[Text passage — start]
You are viewing a plain text version of this content. The canonical link for it is here.
Posted to dev@arrow.apache.org by Jiayu Liu <ji...@hey.com.INVALID> on 2021/06/22 07:18:03 UTC

Datafusion's vision and roadmap?

Hi,

This is regarding my question about the datafusion's vision and roadmap.

As a new contributor, I wonder what would be a vision and roadmap that
most of the contributors can/already have be aligned upon.

Maybe due to my lack of prior context I might have missed such
discussion, or maybe this is intentionally left to be open so that
different contributors and companies can have their own features to be
compatible. But I still believe in the value of having one, and it can
somehow be shown in the README.md or contributing guideline, so that
users and the community can see what to expect from and contribute to.
[Text passage — finish]
Your goal: From the line beginning "Posted to" in the message about Datafusion's vision and roadmap, please list these five details: the address it was posted to, the sender's name, the sender's address as shown, the date, and the time with its time zone.
[Source information — start]
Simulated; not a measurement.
{"material": "Pt₃Ga on AlAs(110)", "family": "metallic compounds on III–V and II–VI semiconductors", "design": {"semiconductor": "AlAs", "face": "(110)", "contact": "Pt3Ga"}, "name": "Pt₃Ga on AlAs(110)", "semiconductor": "AlAs", "semiconductor_face": "(110)", "contact": "Pt3Ga", "contact_structure": "relaxed from COD 1523390", "contact_space_group": "P4/mbm", "spin": "none, so any magnetic order is left out", "terminating_element": null, "segregated_element": null, "method": "Periodic cells of alternating semiconductor and contact, each with two interfaces and its own orientation of the contact, which takes the strain. The learned potential PET-MAD chose each cell's endings and arrangement. Our DFT code then relaxed all but the semiconductor's middle in r²SCAN (PAW, 480 eV). A barrier joins r²SCAN's Fermi level to the bulk's HSE06 band edges through the electrostatic potential in that middle, with spin–orbit coupling in the valence edge. It and the interface energy are means of the cell's two interfaces. The interface energy is against the bulk semiconductor and the strained contact, whose strain energy is the learned potential's, at the chemical potentials given, which are in the middle of any range that is left free, and against the pure element for any added atoms. That with no reservoir has each cell at the potentials that favour it least, of those that the two crystals allow. A relaxation has settled once its forces are under 0.12 eV/Å and the next step promises under 0.03 eV, or once they are under 0.35 eV/Å and two steps have gained under 0.03 eV.", "check_against_measurements": {"summary": "This method failed its comparison with measurements on such contacts. Against 47 published barriers of cleanly laid contacts on III–V crystals, nearly all pure metals and two on an antimony-covered face, it was 0.30 eV off (root mean square), and 0.19 eV too low on average. The difference between two contacts on one crystal was 0.22 eV off, which is worse than the 0.17 eV of predicting none, though the difference between two semiconductors under one metal did beat that. These compounds, the ordered alloys and interface energies are unchecked. So these values are this method's, and aren't known to be a real 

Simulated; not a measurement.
{"conductor": "TiN (rock salt)", "boundary": "Σ9 (221)[1-10] symmetric tilt boundary", "disorientation_deg": 38.9, "series": ["The resistance of grain boundaries in TiN (rock salt): symmetric tilt about [1-10]", "The resistance of grain boundaries in TiN (rock salt): the misorientation of the (114) twin, on other planes through [1-10]", "The resistance of the Σ9 (221)[1-10] symmetric tilt boundary in cubic conductors"], "method": "Landauer transmission at zero bias between two semi-infinite perfect crystals, from plane-wave PAW DFT in our DFT code, in r²SCAN, PBEsol and LAK (the meta-GGA of Lebeda, Aschebrock and Kümmel), all on one structure. The junction's potential comes from a slab of 272 atoms, with about 15 Å or more of each crystal, k-points that span 57 Å or more, Fermi–Dirac occupations at 300 K and no search for lower electronic states. Each crystal's potential comes from a bulk run of its own. The plane waves fade out smoothly around 510 eV in r²SCAN, 480 eV in PBEsol and 570 eV in LAK. The conductance per area, G, is averaged over the electrons' energies at 300 K, with the atoms at rest, and is summed over 321 inequivalent k-points in r²SCAN, which the program refined. With G₁ and G₂ the perfect crystals' ballistic conductances, the specific resistance is 1/G − (1/G₁ + 1/G₂)/2, a formula that takes the arriving electrons' directions to be randomised. 1 fΩ m² is 10⁻¹⁵ Ω m². In r²SCAN, PBEsol and LAK we left out the program's second self-consistent run, at 300 K and on refined k-points.", "structure_found_by": "The clean boundary is flat, ordered and at 0 K. 5,439 trials on interatomic potentials, ranked by the learned potential PET-MAD, proposed its forms, at the crystal's own composition. r²SCAN relaxed the best in a periodic bicrystal, whose boundaries are about 13 Å apart, and this is the lowest that ended soundly, or the simplest that ties with it. It was then set between two perfect crystals at r²SCAN's lattice, which were held at the offset of that bicrystal's grains, and r²SCAN relaxed the 19 Å between them again, in a slab with about 7 Å or more of each.", "tests": "On 15 ordered grain boundaries in 11 conductors, 25 Å of each crystal in the slab changed the resistance by at most 0.5%. We also tested leaving out the program's second, refined self-consistent run. After a Gaussian smearing of 0.1 eV, that changed the resistance by about 1% at most in 15 boundaries of elemental metals, but by 5.5% in copper's coherent twin, which reflects only 3%, and by up to 10% in compounds. With Fermi–Dirac occupations at 300 K and k-points that span 57 Å, it changed by at most 2.5% in 18 small boundaries of six compounds, which include that worst one. Relaxing a region about 10 Å thicker around each of those boundaries changed its resistance by at most 2%. As a second code, SIESTA with TBtrans repeated 103 of our smaller ordered boundaries in PBEsol, on the same structures and by the same formula. Of those, 45 had a guest, and 86 were drawn at random. It gave no result on 1 more. It hadn't finished 12 more. Our DFT code's whole resistance differed from SIESTA's by a median 1.3%, and by at most 20%.", "lab_check": "We found no usable measurement of the resistance of a boundary or fault in such a compound. On elemental metals' clean boundaries this method missed its lab check, as in earlier studies, since real polycrystals resisted up to several times as much.", "doubts": ["Some of these results are doubtful; see the notes after them."], "results": {"r²SCAN": {"specific_resistance_fOhm_m2": 1.31, "conductance_per_fOhm_m2": 0.4808, "perfect_crystal's_ballistic_conductance_per_fOhm_m2": 1.3, "percent_of_channels_reflected": 63.1, "program's_estimate_of_the_k_sum's_error_in_the_conductance_percent": 0.7}, "PBEsol": {"specific_resistance_fOhm_m2": 1.31, "conductance_per_fOhm_m2": 0.4808, "perfect_crystal's_ballistic_conductance_per_fOhm_m2": 1.3, "percent_of_channels_reflected": 63.0, "program's_estimate_of_the_k_sum's_error_in_the_conductance_percent": 0.7}, "LAK": {"specific_resistance_fOhm_m2": 1.3, "conductance_per_fOhm_m2": 0.4825, "perfect_crystal's_ballistic_conductance_per_fOhm_m2": 1.3, "percent_of_channels_reflected": 63.0, "program's_estimate_of_the_k_sum's_error_in_the_conductance_percent": 0.7}}, "range_across_methods_as_percent_of_their_mean": 0.5, "resistivity_that_one_such_boundary_across_a_line_every_10_nm_would_add_uOhm_cm": {"r²SCAN": 13.1, "PBEsol": 13.1, "LAK": 13.0}, "copper_calculated_likewise": {"boundary": "Σ5 (210)[001] symmetric tilt boundary", "specific_resistance_fOhm_m2": {"r²SCAN": 0.142, "PBEsol": 0.14, "LAK": 0.146}, "this_boundary's_over_that": {"r²SCAN": 9.2, "PBEsol": 9.4, "LAK": 8.9}}, "the_boundary": {"about": "In r²SCAN, for the clean boundary in the periodic bicrystal. A bond joins unlike atoms within 2.64 Å. An atom is disturbed if its neighbours lie, as a root mean square, over a tenth of the shortest bond from their places in either grain.", "lattice_constants_A": [4.232, 4.232, 4.232], "energy_J_m2": 2.4, "excess_volume_A3_per_A2": 0.6, "repeat's_area_A2": 53.7, "the_boundary's_plane_is": "a glide plane", "disturbed_atoms_per_nm2": 67.0, "net_bonds_missing_per_nm2": 22.3, "shortest_distances_A": {"bicrystal": {"N–N": 2.72, "N–Ti": 1.94, "Ti–Ti": 2.74}, "bulk": {"N–N": 2.99, "N–Ti": 2.12, "Ti–Ti": 2.99}}}, "its_electrons": {"method": "r²SCAN", "percent_reflected_at_0.15_eV_below_the_Fermi_level_at_it_and_0.15_eV_above": [63, 63, 63], "least_and_most_Bader_charge_e": {"between_the_crystals": {"N": [-1.89, -1.65], "Ti": [1.65, 1.88]}, "in_the_lower_crystal": {"N": -1.83, "Ti": 1.84}}}, "structure": {"repeat_in_the_plane_A": [[5.9852, 0.0, 0.0], [0.0, 8.9778, 0.0]], "lower_crystal": {"fills_the_heights_below_A": 3.123, "vectors_A": [[-2.9926, 0.0, 0.0], [0.0, -8.9778, 0.0], [1.4963, 2.4938, 0.7054]], "atoms_A": [["Ti", 1.496, 0.998, 2.771], ["N", 1.496, 0.0, 6.297]]}, "atoms_between_A": [["N", 1.496, 7.978, 3.473], ["N", 4.488, 7.979, 3.473], ["Ti", 2.991, 3.492, 3.468], ["Ti", 0.003, 3.49, 3.463], ["N", 2.993, 1.491, 4.175], ["N", -0.001, 1.493, 4.175], ["Ti", 4.49, 5.98, 4.18], ["Ti", 1.494, 5.98, 4.176], ["N", 4.486, 3.986, 4.884], ["N", 1.5, 3.986, 4.883], ["Ti", -0.001, 8.47, 4.878], ["Ti", 2.992, 8.469, 4.887], ["N", 0.0, 6.479, 5.595], ["N", 2.994, 6.481, 5.59], ["Ti", 1.494, 1.989, 5.579], ["Ti", 4.489, 1.987, 5.582], ["Ti", 0.004, 4.482, 6.283], ["N", 1.498, 0.0, 6.3], ["N", 4.488, -0.003, 6.298], ["Ti", 2.989, 4.5, 6.313], ["N", 2.992, 2.494, 6.999], ["N", 0.003, 2.496, 7.0], ["Ti", 1.497, 6.986, 6.992], ["Ti", 4.493, 6.986, 6.997], ["Ti", 0.006, 0.493, 7.7], ["N", 4.476, 4.993, 7.696], ["N", 1.509, 4.988, 7.705], ["Ti", 2.99, 0.496, 7.715], ["Ti", 4.493, 3.01, 8.415], ["N", 2.985, 7.48, 8.42], ["N", -0.001, 7.478, 8.422], ["Ti", 1.501, 2.995, 8.432], ["Ti", 0.0, 5.454, 9.048], ["N", 1.498, 0.993, 9.103], ["N", 4.489, 0.99, 9.105], ["Ti", 3.001, 5.506, 9.174], ["N", 2.983, 3.502, 9.827], ["N", 0.024, 3.483, 9.831], ["Ti", 4.457, 7.96, 9.868], ["Ti", 1.515, 7.978, 9.904], ["Ti", 5.926, 1.475, 10.451], ["Ti", 3.047, 1.53, 10.451], ["N", 4.548, 5.971, 10.508], ["N", 1.442, 5.993, 10.519], ["N", 2.968, 8.569, 11.216], ["Ti", 4.482, 3.906, 11.222], ["Ti", 1.533, 4.134, 11.233], ["N", -0.001, 8.491, 11.249], ["Ti", 5.933, 6.41, 11.784], ["N", 4.493, 1.986, 11.904], ["Ti", 4.47, 0.107, 12.525], ["N", 0.016, 4.52, 12.573], ["N", 3.008, 4.52, 12.617], ["Ti", 1.477, 0.107, 12.664], ["N", 1.501, 1.986, 13.285], ["Ti", 2.941, 6.41, 13.406], ["N", 2.991, 8.491, 13.94], ["Ti", 4.526, 4.134, 13.956], ["Ti", 1.49, 3.906, 13.967], ["N", 5.961, 8.569, 13.974], ["N", 4.435, 5.993, 14.67], ["N", 1.555, 5.971, 14.681], ["Ti", 0.055, 1.53, 14.739], ["Ti", 2.933, 1.475, 14.738], ["Ti", 4.507, 7.978, 15.285], ["Ti", 1.464, 7.96, 15.321], ["N", 3.017, 3.483, 15.358], ["N", 5.976, 3.502, 15.362], ["Ti", 0.008, 5.506, 16.015], ["N", 1.496, 0.99, 16.084], ["N", 4.49, 0.993, 16.086], ["Ti", 2.992, 5.454, 16.141], ["Ti", 4.494, 2.995, 16.758], ["N", 2.991, 7.478, 16.767], ["N", 5.978, 7.48, 16.769], ["Ti", 1.5, 3.01, 16.775], ["Ti", -0.003, 0.496, 17.474], ["N", 4.502, 4.988, 17.485], ["N", 1.483, 4.993, 17.493], ["Ti", 2.998, 0.493, 17.49], ["Ti", 1.501, 6.986, 18.193], ["Ti", 4.49, 6.986, 18.197], ["N", 2.996, 2.496, 18.19], ["N", 0.0, 2.494, 18.19], ["Ti", 5.981, 4.5, 18.877], ["N", 4.49, 0.0, 18.889], ["N", 1.495, -0.003, 18.892], ["Ti", 2.996, 4.482, 18.906], ["N", 2.993, 6.479, 19.594], ["N", 0.001, 6.481, 19.599], ["Ti", 1.496, 1.987, 19.607], ["Ti", 4.487, 1.989, 19.611], ["N", 1.494, 3.986, 20.306], ["N", 4.493, 3.986, 20.306], ["Ti", -0.001, 8.469, 20.302], ["Ti", 2.992, 8.47, 20.311], ["N", 0.001, 1.491, 21.014], ["N", 2.992, 1.493, 21.015], ["Ti", 4.487, 5.98, 21.014], ["Ti", 1.497, 5.98, 21.01], ["N", 4.489, 7.978, 21.716], ["N", 1.495, 7.979, 21.717], ["Ti", 2.996, 3.49, 21.726], ["Ti", -0.002, 3.492, 21.722]], "upper_crystal": {"fills_the_heights_above_A": 22.066, "vectors_A": [[2.9926, 0.0, 0.0], [0.0, 8.9778, 0.0], [-1.4963, -2.4938, 0.7054]], "atoms_A": [["Ti", 4.489, -0.998, 15.365], ["N", 4.489, 0.0, 18.892]]}}, "notes_on_the_results": {"doubts": ["In the transmission's longer slab r²SCAN leaves a force of 0.11 eV/Å on a relaxed atom."]}, "run_times": ["r²SCAN relaxation between two leads, in our DFT code (184 atoms): 458 s on 32 vCPUs (Intel Xeon).", "r²SCAN transmission in our DFT code (272 atoms): 1,593 s on 32 vCPUs (Intel Xeon).", "r²SCAN transmission in our DFT code (272 atoms): 166 s on one H100.", "PBEsol transmission in our DFT code (272 atoms): 974 s on 32 vCPUs (Intel Xeon).", "PBEsol transmission in our DFT code (272 atoms): 162 s on one H100.", "LAK transmission in our DFT code: 1,491 s on 32 vCPUs (AMD EPYC 9755).", "LAK transmission in our DFT code (272 atoms): 184 s on one H100."]}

1}, "bonds_to_the_slab_Å": {"Ni–Ni": "2.38 to 2.75", "Ni–Si": "2.15 to 2.84"}, "to_the_nearest_other_copy_Å": "2.31 to 2.65", "contacts_of_bonding_length_between_copies": {"Ni–Ni": 66}, "copies_under_a_slab_atom": 4, "mean_bader_charge_e": -0.22, "work_function_eV": 4.8, "largest_move_of_a_slab_atom_Å": 1.59, "the_last_copy_is_bonded": "Ni to 1 Si", "the_last_copy's_wavenumbers_cm-1": "133 152 200", "structure_Å": "Ni 6.36 8.14 1.89; Ni 1.82 9.20 1.60; Ni 8.96 0.63 2.80; Ni 2.86 7.83 -0.97; Ni 4.48 6.01 1.70; Ni 7.18 1.62 1.61; Ni 11.23 0.69 2.02; Ni 3.01 5.24 -0.46; Ni 0.50 7.05 2.14; Ni 7.07 5.95 1.28; Ni 9.66 2.76 1.53; Ni 4.53 1.83 2.10; Ni 1.78 4.89 1.77; Ni 8.82 7.95 1.56; Ni 5.89 3.80 2.00; Ni -0.91 8.99 1.49; Ni 8.02 4.89 -1.08; Ni -0.70 4.95 2.15; Ni 0.26 2.84 1.74; Ni 2.40 1.90 0.91; Ni 8.14 4.16 2.75; Ni 9.37 5.33 1.06; Ni -1.78 6.93 2.85; Ni 1.24 0.83 2.74; Ni 1.16 1.74 -1.21; Ni 4.11 8.54 1.25; Ni 2.49 2.94 2.98"}}], "denser_layers": "The search stopped at our limit of 24 copies a nm². The last rows may lie past any real saturation.", "unevenness": "In rev-vdW-DF2 these counts lie above patches of a thinner and a denser layer: 12 (0.25 eV a cell), 15 (0.44 eV a cell), 18 (0.49 eV a cell). Either the copies gather into islands, or the denser layer rebuilds the face, or the cell or the search missed a lower arrangement.", "lower_structures": ["In rev-vdW-DF2, with 18 in the cell, a start in which one of the slab's atoms left its site ended 0.11 eV a cell lower, so that layer is at best metastable.", "In rev-vdW-DF2, with 21 in the cell, a start in which one of the slab's atoms left its site ended 0.19 eV a cell lower, so that layer is at best metastable.", "In rev-vdW-DF2, with 27 in the cell, a start in which one of the slab's atoms left its site ended 0.68 eV a cell lower, so that layer is at best metastable."], "whether_the_methods_agree_on_further_copies": {"margin_eV": 0.05, "on_each_member's_sign": {"agree": 4, "disagree": 0, "too_close_to_tell": 1}, "on_each_pair's_order": {"agree": 8, "disagree": 0, "too_close_to_tell": 2}}, "doubts": ["Some of these results are doubtful; see the notes after them."], "notes_on_the_results": {"doubts": ["The layer of 21 has a moment in r²SCAN+rVV10 that differs from rev-vdW-DF2's by over 2 μB, so that energy may include the slab's own magnetism.", "The layer of 27 has a moment in r²SCAN+rVV10 that differs from rev-vdW-DF2's by over 2 μB, so that energy may include the slab's own magnetism.", "With 15, 18, 21, 27 in the cell, atoms of the slab move by up to 1.6 Å, which the listed structures don't show. So those energies include a lifting of atoms or a rebuilding of the face, which wasn't searched for itself. They can lie several eV a cell above the lowest, so no further copy's energy is listed between such a row and the next."]}, "run_times": ["a search for a fragment's layers with the learned potential PET-MAD (117 atoms): 2,787 s on 16 vCPUs (AMD EPYC).", "anneals by molecular dynamics, and relaxations with a learned potential, and not DFT, 9 runs (91 to 117 atoms): 84 to 132 s each on one shared H100.", "relaxations with a learned potential, and not DFT, 9 runs (91 to 117 atoms): 1 to 3 s each on one shared H100.", "rev-vdW-DF2 relaxation of a slab in our DFT code, 34 runs (90 to 117 atoms): 40 to 743 s each on 16 vCPUs (AMD EPYC, Intel Xeon).", "rev-vdW-DF2 single point on a slab in our DFT code, with a search for lower electronic states, 11 runs (90 to 117 atoms): 27 to 587 s each on 16 vCPUs (AMD EPYC).", "r²SCAN+rVV10 single point on a slab in our DFT code, with a search for lower electronic states, 14 runs (90 to 117 atoms): 126 to 527 s each on 16 vCPUs (AMD EPYC, Intel Xeon).", "optB88-vdW single point on a slab in our DFT code, with a search for lower electronic states, 10 runs (90 to 117 atoms): 43 to 107 s each on 16 vCPUs (AMD EPYC).", "RPBE single point on a slab in our DFT code, with a search for lower electronic states, 10 runs (90 to 117 atoms): 29 to 71 s each on 16 vCPUs (AMD EPYC).", "rev-vdW-DF2 force constants of an adsorbate by finite differences in our DFT code, 9 runs (91 to 117 atoms): 100 to 185 s each on 16 vCPUs (AMD EPYC).", "r²SCAN+rVV10 single point on a slab in our DFT code, with a search for lower electronic states, 5 runs (102 to 117 atoms): 492 to 1,871 s each on 32 vCPUs (AMD EPYC, Intel Xeon)."]}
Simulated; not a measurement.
{"formula": "La2TiPt3Ga4", "space_group": "P-4m2", "property": "optical response and colour of a metal", "method": {"name": "r²SCAN", "program": "dft", "known_error": "In our tests on 21 metals, its reflectance near 633 nm missed the measured one by 4 percentage points in the median, but by 19 to 28 in copper, TiN and AuAl₂, and in an earlier test by 38 in VN."}, "notes": ["The spectrum is that of independent particles, without local fields or spin–orbit coupling. The free electrons' damping isn't calculated, but taken as 0.1 eV. The transitions between bands are smeared by 0.1 eV, and their lifetimes, which would smooth peaks and dips, are left out.", "A reflectance is a flat surface's at normal incidence, and the colour is that of its mirror reflection in daylight. They and ε are means over polarisations. The film is free-standing and has that mean ε, and the sunlight is AM1.5G. The sphere is far smaller than the wavelength, and a value for a range is a mean over photon energy.", "r²SCAN misplaces the f levels of La, so the transitions from or to them are unreliable.", "The lowest plasmon is taken as the first energy at which ε₁ rises through zero with an ε₂ under 2, or under 5 if that zero is sharp. The strongest peak of energy loss can lie far higher. Over 8 eV ε₁ often grazes zero, so the plasmon can be many eV wide, and another zero could have counted. Its energy hasn't been tested against measurement."], "structure": {"cell": {"a": 4.24, "c": 11.002}, "sites": [["La", "2g", 0, 0.5, 0.2538], ["Ti", "1a", 0, 0, 0], ["Pt", "1b", 0.5, 0.5, 0], ["Pt", "2g", 0, 0.5, 0.6288], ["Ga", "1c", 0.5, 0.5, 0.5], ["Ga", "1d", 0, 0, 0.5], ["Ga", "2g", 0, 0.5, 0.8591]], "relaxed_in": "r²SCAN", "starting_structure": "a calculated one from the Alexandria database"}, "values": {"unscreened_plasma_energy_of_free_electrons_eV": 3.9, "least_unscreened_plasma_energy_over_polarisations_eV": 2.94, "polarisation_of_plasmon_and_onset": "across c", "lowest_plasmon_eV": 13.82, "interband_onset_eV": null, "reflectance_percent": {"450 nm": 46, "550 nm": 52, "633 nm": 62, "650 nm": 62}, "permittivity_at_633_nm": {"ε1": -7.9, "ε2": 18}, "interband_ε2": {"0.5 eV": 48, "0.75 eV": 37, "1 eV": 37, "1.25 eV": 36, "1.5 eV": 26, "2 eV": 16, "3 eV": 9.8, "5 eV": 7.6}, "plasmonic_quality_−ε1/ε2_at_633_nm": 0.45, "colour_CIELAB": {"L*": 79, "a*": 3, "b*": 7, "C*": 8}, "sunlight_absorbed_by_an_opaque_piece_percent": 40, "daylight_through_a_10_nm_film_percent": 31, "width_of_hyperbolic_range_eV": 0.0, "absorption_of_a_small_sphere_in_water_um2_per_um3": {"400 to 700 nm": 20, "700 to 1350 nm": 5.0}, "mean_interband_ε2_from_800_to_2500_nm": 36}, "ground_state": {"method": "r²SCAN", "program": "dft", "energy_above_hull_meV_per_atom": 60, "magnetic_order": "none"}, "notes_on_the_results": {"notes": ["The free electrons' plasma energy is 3.90 eV (4.3 across c and 2.9 along c). The plasmon is given for light polarised across c, where the crystal conducts best. That polarisation's ε₁ first rises through zero at 3.22 eV, but with an ε₂ of 9.3 that is too damped to count as a plasmon. The lowest zero that is sharp, or has little loss, is the plasmon at 13.82 eV.", "For light polarised across c, the ε₂ of the transitions between bands is already over 1 at 0.3 eV, the lowest energy that is looked at, so no onset is given. A clear window, in which it stays under 1 just above the plasmon, is looked for only where the plasmon lies under 5 eV.", "At 633 nm, depending on the polarisation, it reflects 59% across c and 66% along c, a contrast of 7 points.", "The absorption of a small sphere of it in water has no strong, clear peak between 0.5 and 5 eV, but rises to 59 μm² per μm³ by 5 eV. The sphere's plasmon needs ε₁ near −3.5 and a small ε₂.", "From 3.37 eV to 4.21 eV, ε₁ is negative for one polarisation and positive for another, and that is the widest of several such stretches. But to count as hyperbolic it has to be larger in size than ε₂ in both, and no such range is 0.05 eV wide. Within that stretch it comes nearest at 4.08 eV, where ε is −1.0 + 7.0i across c and 1.3 + 9.0i along c."]}, "run_times": {"this_property": ["r²SCAN single point with independent-particle optics (10 atoms, 300 k-points, 75-point k-mesh for the optics, 175 bands, k·p interpolation between the k-points): 91 s on 4 vCPUs (AMD EPYC)."]}}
[Source information — finish]
Solution to the exercise:
- Address posted to: dev@arrow.apache.org
- Sender's name: Jiayu Liu
- Sender's address: ji...@hey.com.INVALID
- Date: 2021/06/22
- Time: 07:18:03 UTC